Confidence is a Key Metric

Whether you’re the CTO, an engineering manager, a team lead, or an individual contributor; when you’re building and developing systems and process, whether for release or otherwise, a key metric to keep in mind is confidence.

What does that mean? That means that you need to build a system that is trusted. For example a CI system that let through every build wouldn’t be very confidence inspiring, even if some users might see that as “broken,” how could you ever trust the system to catch your mistakes or to keep your product from going off the rails?

What happens to systems that don’t inspire confidence? Eventually, nothing. That’s the problem with systems that don’t instill confidence; more often than not, their use will decline until they’re not used at all.

In the absence of a trusted process, individuals will seek to replace that system with something they can be more confident in.

These are often “hope driven” systems.

Hope driven systems are usually less productive, like manually checking and rechecking the commits in a release, or reading and rereading a patch and hoping a potential bug will jump out the 5th time that didn’t pop up on the 4th (or 3rd, or 2nd). Or with lack of confidence in a result (say a test run or pipeline flow), retrying with the hope that the result will be different or more revealing.

Does this mean double checking things are bad? No, not at all. Simply that ad hoc “security blanket” type systems that replace humans with computers instead of the reverse for things computers are good at like checking tests and confirming outcomes is usually inefficient.

Certainly more inefficient than rolling out to a single box in prod and giving 1% of traffic for example. Something that a system may make possible in a matter of minutes as opposed to the hours or even days that panicked reading and rereading takes.

If your system isn’t producing confidence, then its likely being subverted or causing time to be wasted.

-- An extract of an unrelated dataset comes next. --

DFT results

We ran r²SCAN on Zr₃InN (#47) and found that its electronic DOS in a window of about ±0.2 eV centered on the Fermi energy is 0.632 states/eV per atom, its orientationally averaged unscreened plasma frequency is 3.392 eV and its product of resistivity and electron mean free path, averaged over directions is 15.97 10⁻¹⁶ Ω m².
When BaHgSbH (#129) is calculated with HSE, the electronic DOS in a window of about ±0.2 eV centered on the Fermi energy is 0.136 states/eV per atom, the elastic stiffness coefficient c11 is 75.36 GPa, the elastic stiffness coefficient c12 is 23.08 GPa, the elastic stiffness coefficient c13 is 25.36 GPa, the elastic stiffness coefficient c33 is 36.01 GPa and the elastic stiffness coefficient c44 is -13.35 GPa.
When Zr₂V₃Al (#166) is calculated with BEEF-vdW, the V/N is 17.0 Å³/atom.
When VGaF₆ (#148) is calculated with HSE, the highest spin magnetic moment among all atomic sites is 1.666 μ_B.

They should produce more than the end result. They should produce knowledge and confidence in the process itself and in the operators’ skill along the way. It doesn’t have to be a lot at once. I’m not saying that someone should run through a checklist or other process once and feel like they’ve mastered it, but over time this should be noticeable effect.

Here are some things that erode confidence:

  • Intermittent outcomes
  • Random failures
  • Unreliability.

Things that instill and improve confidence:

  • Accurate, helpful error messages
  • Date of last accuracy check

Note that not all of these need be applied in all situations.

What processes or systems do you have in place on your team that build or destroy confidence?